Much as we would love our society to function in this way the reality is that whilst this attitude may work on a micro-scale where everyone is united through their belief, it is not possible to transfer this up to a macro-level, especially as not everyone will be united in compassion for those around them or in a possess a willingness to contribute to the greater good. The question that divides Christians across the political spectrum is how and to what extent the government can force its citizens through laws and taxation to do what Christians are expected to through the teachings of the Bible.
This is a disagreement over pragmatism rather than morals and values. Behind this though, there is much in common. If you look at the guest posts from earlier this year from Christians advocating different political parties and also research I carried out at the start of last year, it’s clear that it is the moral issues that get Christians worked up, not what is best for them as individuals. How the poor are treated is a common theme as you would expect, as are families, marriage, religious freedom, the environment and the integrity of our leaders. I’ve seen Christians with a variety of political persuasions united in wanting to see the government treat the poor with dignity and fairness. There is a collective social conservatism too that longs for greater support for families, a rejection of morality free capitalism and an upholding of some more traditional social structures that does not see all ‘progress’ as positive.
If there were political movements that encompassed these attitudes they would probably bear some resemblance to Phillip Blond’s Red Tory or Maurice Glasman’s Blue Labour. Both of these identify how both left and right have failed to create a state that serves its citizens with a moral compass. They take inspiration from Catholic social teaching and place high value upon politics that serve local communities and the common good. David Cameron’s much trumpeted but poorly executed Big Society had roots in these political philosophies. This approach to political thinking is radical because it forces politicians from all sides to challenge the ways they approach governance and accept that religion and morality is a necessary component of a society that functions well.

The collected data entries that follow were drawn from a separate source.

{"formula": "low-density a-InGaZnO4 (ρ = 5.24 g/cm³)", "case": "Ga atom (bonded to 4 O at 1.80 to 1.94 Å), defect-free, quenched sample 1", "xc": "LAK on r2SCAN geometries", "remark": "such values missed their lab check; a learned potential made the glass", "⁷¹Ga NMR quadrupolar coupling parameter C_Q [MHz]": 18.8}
{"formula": "amorphous In-Ga-Zn oxide (In:Ga:Zn = 2:1:1)", "case": "Ga atom (bonded to 5 O at 1.88 to 2.01 Å), defect-free, quenched sample 7", "xc": "r²SCAN", "remark": "such values missed their lab check; a learned potential made the glass; the sign means little, as η is near 1", "⁷¹Ga NMR quadrupolar coupling parameter C_Q [MHz]": -8.6, "η_Q": 0.93}
{"formula": "a-Ga2O3", "case": "Ga atom (bonded to 6 O; 3.98 Å from the defect) at an O vacancy (charge +2; the missing O was bonded to 3 Ga; nearest metals Ga at 2.4 Å, Ga at 2.5 Å, Ga at 2.6 Å, Ga at 3.5 Å and Ga at 3.5 Å)", "xc": "LAK on r2SCAN geometries", "remark": "such values missed their lab check; a learned potential made the glass; includes a lasting rearrangement of the glass", "⁷¹Ga NMR quadrupolar coupling parameter C_Q [MHz]": -20.3}
{"formula": "amorphous In-Ga-Zn oxide (In:Ga:Zn = 1:3:2)", "case": "Ga atom (bonded to 4 O; 1.94 Å from the defect) at an O vacancy (charge 0; the missing O was bonded to 3 Ga; nearest metals Ga at 1.4 Å, Ga at 1.7 Å, Ga at 1.9 Å, Zn at 3.5 Å and Zn at 3.5 Å)", "xc": "HSE06 on r2SCAN geometries", "remark": "such values missed their lab check; a learned potential made the glass", "⁷¹Ga NMR quadrupolar coupling parameter C_Q [MHz]": 28.7}
{"formula": "amorphous Ga-Zn oxide (Ga:Zn = 5:1)", "case": "Ga atom (bonded to 5 O; to 4 O without the defect; 2.76 Å from the defect) at interstitial H (charge +1; as a hydroxyl; nearest metals Ga at 2.5 Å, Zn at 2.6 Å, Ga at 2.8 Å, Ga at 3.4 Å and Zn at 3.5 Å)", "xc": "LAK on r2SCAN geometries", "remark": "such values missed their lab check; a learned potential made the glass; includes a lasting rearrangement of the glass", "⁷¹Ga NMR quadrupolar coupling parameter C_Q [MHz]": 15.3}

Computed values

Ti5V7 [P-3m1] by DFT-HSE06 (remark: doubtful: it includes the strain energy of another functional's geometry) → heat of formation 0.2 eV per atom
Rb<sub>3</sub>OI [P6<sub>3</sub>/mmc] by DFT (LDA) (remark: doubtful: it includes the strain energy of another functional's geometry) → heat of formation -1.4 eV per atom
TiCu<sub>3</sub>O<sub>4</sub> [Cm] by MACE-MPA-0 (machine-learned potential) → heat of formation -1.5 eV per atom
WTi<sub>2</sub>VC<sub>4</sub> [R3m] by r2SCAN+SOC (remark: doubtful: it includes the strain energy of another functional's geometry) → heat of formation -0.7 eV per atom
TaAgPt3 [Cm] by DFT-r2SCAN → heat of formation -0.5 eV per atom
Hf<sub>3</sub>Ru<sub>2</sub>Ir [P4/mmm] by OFR2 (remark: doubtful: it includes the strain energy of another functional's geometry) → heat of formation -0.9 eV per atom
PtTe<sub>2</sub> [P6<sub>3</sub>mc], sheet, layer number N = 1 by SG4 (remark: doubtful: it includes the strain energy of another functional's geometry) → heat of formation -0.3 eV per atom
Hf<sub>3</sub>MoRu<sub>2</sub> [P4/mmm] by DFT-PBEsol → heat of formation -0.5 eV per atom
NbRh<sub>2</sub>Zn [I4/mmm] by DFT-HSE06 (remark: doubtful: it includes the strain energy of another functional's geometry) → heat of formation -0.7 eV per atom
YInSe<sub>3</sub> [R3c] by PET-MAD-S 1.6+D3(BJ) (machine-learned potential) → heat of formation -1.4 eV per atom
CdIn<sub>8</sub> [I4/mmm] by OFR2 → heat of formation 0.0 eV per atom
Hf<sub>2</sub>NbGe<sub>2</sub> [P4/mbm] by DFT (LDA) (remark: doubtful: it includes the strain energy of another functional's geometry) → heat of formation -0.7 eV per atom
Computed values

At the r2SCAN+U+rVV10 level, Cs4KMn3Br12 (Im-3m) shows a formation energy of -1.61 eV/atom.
At the r²SCAN level, Mg3Ag3Au2 (Pmmm) shows a mean Bader charge (Mg) of 1.60 e, a mean Bader charge (Ag) of -0.62 e and a mean Bader charge (Au) of -1.46 e.
According to r²SCAN, tetragonal FeCo2 (I4/mmm) has a reflectance (450 nm) of 59 %, a reflectance (550 nm) of 64 %, a reflectance (633 nm) of 62 % and a reflectance (650 nm) of 63 %.
According to r²SCAN, TiMnFeAl (F-43m) has a bulk modulus of 112 GPa.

It’s interesting that David Cameron went out of his way to talk about the importance of his Christian faith at Easter. There is seen to be a lack of integrity in a political system that is inhabited by robo-politician MPs, spouting party propaganda: “Blah, blah, COST OF LIVING CRISIS! Blah, blah…” Cameron went out of his way to open up, be honest and risk being shot down. It doesn’t get him off the hook with plenty of Christians I meet who are still angry about the way 600,000 signatories were completely snubbed and ignored because they disagreed with same-sex marriage last year, but what he did do was acknowledge that Christianity has something to offer this country.
Many Christians deep down believe the values and principles of their faith have much to teach those who hold the reins of power. This is really what the Christian vote looks like in the UK. It’s a desire to see this country changed for the better, for politicians who are real people, who show that they care more about the vulnerable in society, than they do for their own standing and for them to work together more rather than go at each others’ throats week after week.
The thing is if you put this sort of approach to most people irrespective of their beliefs or politics, they’d probably agree with it. The Christian vote is really the vote for a more ambitiously moral politics that values its electorate and any party that takes it seriously is bound to reap the rewards both for itself and the nation.